Doesn't the library already annotate these with the range metadata? We should probably tighten those bounds in a pass when the required workgroup size is known on the IR metadata

Generally library cannot know the workgroup size, it is the attribute on a kernel. Then clang produces amdgpu_flat_work_group_size, which is processed here. Too bad it is flat. There is also OpenCL specific reqd_work_group_size attribute which is now flattened and translated into amdgpu_flat_work_group_size by clang. Technically it shall be possible to get a more precise range with processing OpenCL specific reqd_work_group_size, but practically we do not support flat sizes more than 256, and AssertZExt cannot give a better range representation than 'extend from byte' anyway. A computeKnownBits could do it better, but it needs to process a target opcode, when after lowering it is just a load.

On a side note, there are other calls which can be simplified, like get_local_size(). I do not know how to do it though, because these are just loads yet in the library, they have neither intrinsics nor target opcodes.

The library can use the hardware maximum (which I think it does already), and a pass that knows about the attribute can further reduce it. It can do better than extend from byte, it isn't limited to MVT types. Range metadata is already generically lowered to an arbitrary bitwidth to AssertZExt.

Doing it here doesn't really change anything fundamentally, but fixing the range metadata will allow the IR passes the same benefit and also wouldn't require reimplementing the logic to turn the range into AssertZExt.
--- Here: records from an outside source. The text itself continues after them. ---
With r2SCAN, we obtain for PbMg2ZnSe4 (Pm) (on the lattice of PbCd2ZnSe4) a computed band gap of 1.51 eV.

Calculations on Ti$_2$Sr$_2$O$_5$ (No. 123) with HSE12s yield a density of states within about 0.2 eV of the Fermi level of 0.144 states/eV per atom, a shear modulus (Hill average) of 73.43 GPa, a Young's modulus (Hill average) of 189.9 GPa, an elastic constant C11 of 360.6 GPa, an elastic constant C12 of 134.7 GPa and an elastic constant C13 of 81.10 GPa.

Calculations on Li2RuBr6 (R-3) with rev-vdW-DF2 yield a net moment of 0.22 μB per atom.

Calculations on BiVF6 (R-3) with TASK yield a net moment of 0.25 μB per atom.

With evGW@r2SCAN, we obtain for Al$_2$In$_4$P$_3$Sb$_2$As (No. 146) (-2.25% biaxial strain in (10$\bar{1}$0), no Poisson relaxation) a computed smallest direct gap of 0.618 eV.

With PBEsol, we obtain for ZnRh$_4$Zr$_2$Sc (No. 166) a volume of 16.0 Å³ per atom.

Calculations on AcLaBa$_2$O$_4$I$_2$ (No. 38) with B3LYP yield an onset of strong absorption (10 per μm) of 5.928 eV, a reflectance at 589 nm of 10.72 %, a refractive index at 589 nm of 1.973, an extinction coefficient at 589 nm of 0.000, a refractive index at 193 nm of 2.881 and an extinction coefficient at 193 nm of 0.459.

With optB88-vdW, we obtain for corundum-type V2O3 (R-3c) a net moment of 0.77 μB per atom.

Calculations on cyclododecasulfur (S) with r2SCAN yield a computed band gap of 2.33 eV. When S (Fddd) is measured, the band gap is 2.6 eV (300 K).

With PBEsol+D3, we obtain for Tl$_4$Hg$_2$SeO (No. 10) (remark: doubtful: it includes the strain energy of another functional's geometry) an energy of formation of -0.25 eV per atom.

With MACE-MPA-0 (machine-learned potential), we obtain for UPSe (No. 129) a volume of 20.2 Å³ per atom. When it is measured, the volume is 21.30 Å³/atom (diffraction).

Calculations on Sc3RhCo2Ge3 (Amm2) with PBEsol+DMFT yield a largest lasting moment of a d shell in the paramagnet of 0.247 μB, a largest instantaneous moment of a d shell of 1.464 μB and a mass enhancement of the quasiparticles of 1.321.

Calculations on Mn2RuZnC (P4/mmm) with PBEsol (remark: not the ground state) yield a computed band gap of 0.00 eV.

With HSE06, we obtain for SnGaTi$_4$ (No. 187) a computed band gap of 0.00 eV.

Calculations on SbB$_3$P$_3$As (No. 8) with GFN1-xTB (tight binding) yield a computed band gap of 0.00 eV.

With GFN1-xTB (tight binding), we obtain for Nb$_2$PtSe$_6$ (No. 12) (biaxially strained by -1.6% in the (010) plane) a density of states within about 0.2 eV of the Fermi level of 0.449 states/eV per atom.

Calculations on double perovskite Sr2AlTaO6 (Fm-3m) with PBEsol (remark: doubtful) yield a hole mass (harmonic mean over directions) of 1.111 m_e.

Calculations on Fe$_3$MnN$_4$ (No. 7) with r2SCAN yield an energy relative to the I-42m order of -0.718 meV/atom.

Calculations on MoTiS$_2$Se$_2$ (No. 156) (under uniaxial strain of +3% in the [11$\bar{2}$0] direction) with LDA yield a volume of 18.9 Å³ per atom.

Calculations on CSe$_2$ (No. 136) with HISS yield a computed band gap of 3.51 eV.

With PBEsol, we obtain for tetragonal SrSnO3 (I4/mcm) (-3% biaxial strain in the (001) plane) a volume of 12.8 Å³ per atom. Experimentally, unstrained SrSnO3 (Pnma) has a volume of 13.13 Å³/atom (diffraction).

Calculations on Ca2Al3Ga5 (P2) with r2SCAN yield a density of states within about 0.2 eV of the Fermi level of 0.166 states/eV per atom.

With AM05, we obtain for rock salt KF a mean electron mass of 0.55 electron masses.

With LDA, we obtain for Al$_5$N$_4$As (No. 166) an energy of formation of -1.30 eV per atom.

With PET-MAD-S 1.6 (machine-learned potential), we obtain for Y$_4$CSeS (No. 74) an energy of formation of -1.43 eV per atom.

With r2SCAN+D3(BJ), we obtain for AgSe$_2$Br$_6$ (No. 2) (at p = 1 GPa) a density of states within about 0.2 eV of the Fermi level of 0.370 states/eV per atom.

Calculations on SnSi3C2Ge2 (Cm) (at 3 GPa) with WC yield a volume of 15.8 Å³ per atom.

With r2SCAN, we obtain for BeHgZnCdS4 (Cm) a hole mass (harmonic mean over directions) of 0.403 m_e.

With r2SCAN, we obtain for Sr4Ga2C (I41/amd) a density of states within about 0.4 eV of the Fermi level of 0.876 states/eV per atom.

With PBEsol, we obtain for V$_2$ScB$_6$ (No. 191) (P6/mmm-ordered, unlike-pair fraction 42%) an elastic constant C33 of 449.0 GPa, an elastic constant C44 of 252.6 GPa, a highest zone-centre vibration of the computed cell of 951.9 cm⁻¹, an energy relative to the P6/mmm order with 50% unlike pairs of -13.86 meV/atom, a Poisson's ratio (Hill average) of 0.136 and a longitudinal speed of sound in a polycrystal of 11.23 km/s.

With PBEsol, we obtain for InTlPt$_4$Hf$_4$Sb$_2$ (No. 82) an energy of formation of -0.86 eV per atom.

With r2SCAN, we obtain for SnInCu (No. 216) (under uniaxial strain of -1% in the [100] direction) a density of 7.700 g/cm³, a mean distance to the nearest neighbour of 2.743 Å, a shortest distance from Cu to its first shell of neighbours of 2.742 Å and a longest distance from Cu to its first shell of neighbours of 2.759 Å.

Doesn't the library already annotate these with the range metadata? We should probably tighten those bounds in a pass when the required workgroup size is known on the IR metadata

Generally library cannot know the workgroup size, it is the attribute on a kernel. Then clang produces amdgpu_flat_work_group_size, which is processed here. Too bad it is flat. There is also OpenCL specific reqd_work_group_size attribute which is now flattened and translated into amdgpu_flat_work_group_size by clang. Technically it shall be possible to get a more precise range with processing OpenCL specific reqd_work_group_size, but practically we do not support flat sizes more than 256, and AssertZExt cannot give a better range representation than 'extend from byte' anyway. A computeKnownBits could do it better, but it needs to process a target opcode, when after lowering it is just a load.

On a side note, there are other calls which can be simplified, like get_local_size(). I do not know how to do it though, because these are just loads yet in the library, they have neither intrinsics nor target opcodes.

The library can use the hardware maximum (which I think it does already), and a pass that knows about the attribute can further reduce it. It can do better than extend from byte, it isn't limited to MVT types. Range metadata is already generically lowered to an arbitrary bitwidth to AssertZExt.

Doing it here doesn't really change anything fundamentally, but fixing the range metadata will allow the IR passes the same benefit and also wouldn't require reimplementing the logic to turn the range into AssertZExt.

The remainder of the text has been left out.